Written by Mike Cahill, https://www.redfin.com/blog/how-to-attract-birds-to-your-backyard/

When trying to attract birds to your home creating a habitat that serves their basic needs is essential. Food, water, and shelter are key but aren’t the only variables you need to consider. While these satisfy their physiological needs, birds also prefer a safe space where they can socialize freely. That’s why we reached out to the birdwatching experts from Vancouver to New York to provide you with a few creative ways to attract birds to your home.

Foster a bird haven

The most effective way to attract many different species of birds to your yard is to offer a wide variety of food sources including seeds (especially black oil sunflower seeds), suet, nuts, jelly, sugar water (for hummingbirds) and fruits. Also consider installing native plants, fruit-bearing trees, and shrubs in varying degrees of density in your backyard to promote an attractive, safe habitat for the birds to forage, roost and nest in.
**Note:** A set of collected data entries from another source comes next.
Calculated properties

WMoRuNi in Pmm2; HISS+SOC; density of states within about 0.2 eV of the Fermi level: 0.590 states/eV per atom; mean Fermi velocity: 4.384 10⁵ m/s
HfTaNbRu3 in No. 99; vdW-DF-C09; density of states within about 0.2 eV of the Fermi level: 0.859 states/eV per atom
C49 HfGe2, -0.75% (001) biaxial strain; GGA-PBEsol; density of states within about 0.2 eV of the Fermi level: 0.262 states/eV per atom; energy relative to the unstrained cell: 1.216 meV/atom; mean in-plane stress, positive in tension: -1.549 GPa
V2NbC2 in C2/c; rev-vdW-DF2; density of states within about 0.2 eV of the Fermi level: 0.554 states/eV per atom
TiV2C2 in No. 71; r²SCAN; density of states within about 0.2 eV of the Fermi level: 0.379 states/eV per atom
W2TiSe4Te2 in No. 156, keeping the W2CrSe4Te2 lattice; r2SCAN+rVV10; density of states within about 0.2 eV of the Fermi level: 0.418 states/eV per atom
InAl3N2As2 in No. 156, under 10 GPa pressure; GGA-PBEsol; density of states within about 0.2 eV of the Fermi level: 0.087 states/eV per atom
MgSc2CAs in No. 123, keeping the MgSc2CSb lattice; GGA-PBEsol; density of states within about 0.2 eV of the Fermi level: 0.427 states/eV per atom; Drude plasma energy (mean over directions): 3.319 eV; Drude plasma energy (in the basal plane): 3.150 eV; Drude plasma energy (along c): 3.634 eV; resistivity times mean free path, ρλ (mean over directions): 19.58 10⁻¹⁶ Ω m²; resistivity times mean free path, ρλ (in the basal plane): 20.54 10⁻¹⁶ Ω m²
ScTiAl6 in No. 187; MS1; density of states within about 0.2 eV of the Fermi level: 0.369 states/eV per atom
IrIn6 in No. 123; HSE06 (remark: doubtful); density of states within about 0.2 eV of the Fermi level: 0.432 states/eV per atom
LaAuZn2Sn in No. 107, keeping the SrAuZn2Sn lattice; r²SCAN; density of states within about 0.2 eV of the Fermi level: 0.395 states/eV per atom; Drude plasma energy (mean over directions): 4.878 eV; Drude plasma energy (in the basal plane): 4.902 eV; Drude plasma energy (along c): 4.828 eV; resistivity times mean free path, ρλ (mean over directions): 15.48 10⁻¹⁶ Ω m²; resistivity times mean free path, ρλ (in the basal plane): 14.58 10⁻¹⁶ Ω m²
AlB2-type NbB2 in No. 191; MS2; density of states within about 0.2 eV of the Fermi level: 0.343 states/eV per atom; mean Fermi velocity: 8.444 10⁵ m/s
V4NiPd in Cmmm, -3% biaxial strain in the (001) plane; LDA; density of states within about 0.2 eV of the Fermi level: 1.031 states/eV per atom
PtNi2Si4 in No. 166, under 9 GPa pressure; r2SCAN+rVV10; density of states within about 0.2 eV of the Fermi level: 0.243 states/eV per atom
Pt3Au2 in No. 166, [11-20], [0001] shear strain component = +4.5%; LDA; density of states within about 0.2 eV of the Fermi level: 1.008 states/eV per atom
ZrNbGe2Sb2 in P4mm, -3% biaxial strain in the (001) plane; HSE06; density of states within about 0.2 eV of the Fermi level: 0.197 states/eV per atom; energy relative to the unstrained cell: 30.28 meV/atom; mean in-plane stress, positive in tension: -8.507 GPa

First-principles data

Compound & Symmetry & System & Theory & Result \\
\hline
B20 nickel monosilicide & P2_13, #198 & - & r²SCAN & D(E) averaged from about 0.2 eV below to about 0.2 eV above E_F 0.308 states/eV per atom \\
(110) cubic barium chloride surface & - & 15.5 Å thin film & GGA-PBE & average nearest-neighbor distance 3.126 angstrom; geometric slab thickness excluding atomic radii 13.16 angstrom; minimum nearest-neighbour distance 3.050 angstrom \\
Ti2NiMnO6 & R3, #146 & neutral Mn monovacancy (V_Mn), 40-atom host supercell & revPBE & net magnetic moment of the simulation cell (spin only) 5 μ_B; largest local magnetic moment (spin contribution) 4.203 μ_B \\
yttrium(III) selenide (Y2Se3) & R-3m, #166 & free-standing 2D crystal, 1 monolayer & r²SCAN & calculated band gap 2.4 eV \\
magnesium silicon nitride (MgSiN2) & R-3m, #166 & (10-10) surface, 6.5 Å thin film & MS2 & E_vac − E_F 4.7 eV \\
(010) Al3Ga2NP4 surface & Cm, #8 & 7.4 Å thin film & HSE06@PBE & ionization potential 6.1 eV \\
(11-20) NiCoSbI surface & P3m1, #156 & 3.9 Å thin film & GGA-PBE & D(E) averaged from about 0.2 eV below to about 0.2 eV above E_F 0.994 states/eV per atom \\
Sn2Cu3Ag3 & Pm, #6 & substitutional In impurity at the Sn site (In_Sn) (site 2 of 2), dopant: In, 12.5% & GGA-PBEsol & D(E) averaged from about 0.4 eV below to about 0.4 eV above E_F 0.253 states/eV per atom \\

{"formula": "bare Ru(0001) surface", "case": "reaction Hf(NMe2)4 → C8H23HfN4* + H* (by C-H scission; Hf(NMe2)4 = tetrakis(dimethylamido)hafnium) at a full inhibitor layer of methanesulfonic acid (bound by MeSO3H → CH3SO3* + ½ H2; 5.7 per nm²), less one molecule per cell,, 1.57 nm² surface unit cell, gas-phase pressure of 10 Pa", "xc": "transition-state theory on rev-vdW-DF2//r2SCAN+rVV10", "remark": "not checked against measurements; the inhibitors move aside, over an unknown barrier; with estimated vibrations", "Arrhenius activation energy of the reaction from the adsorbed state (250 °C) [eV]": 0.80, "log10 of the rate constant of the reaction from the adsorbed state in s⁻¹ (250 °C)": 5.3, "log10 of the reaction probability per collision (250 °C)": -6.5}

It’s also a good idea to put out a birdbath or install a small pond garden so that the birds have someplace to bathe, cool off and grab a drink, something that is particularly important during the summer months. Lastly, make sure that you clean your feeders and birdbath periodically and keep your feeders full. Following these steps, it won’t be long before your backyard will become a bird lover’s paradise! – Birdwatching N.C.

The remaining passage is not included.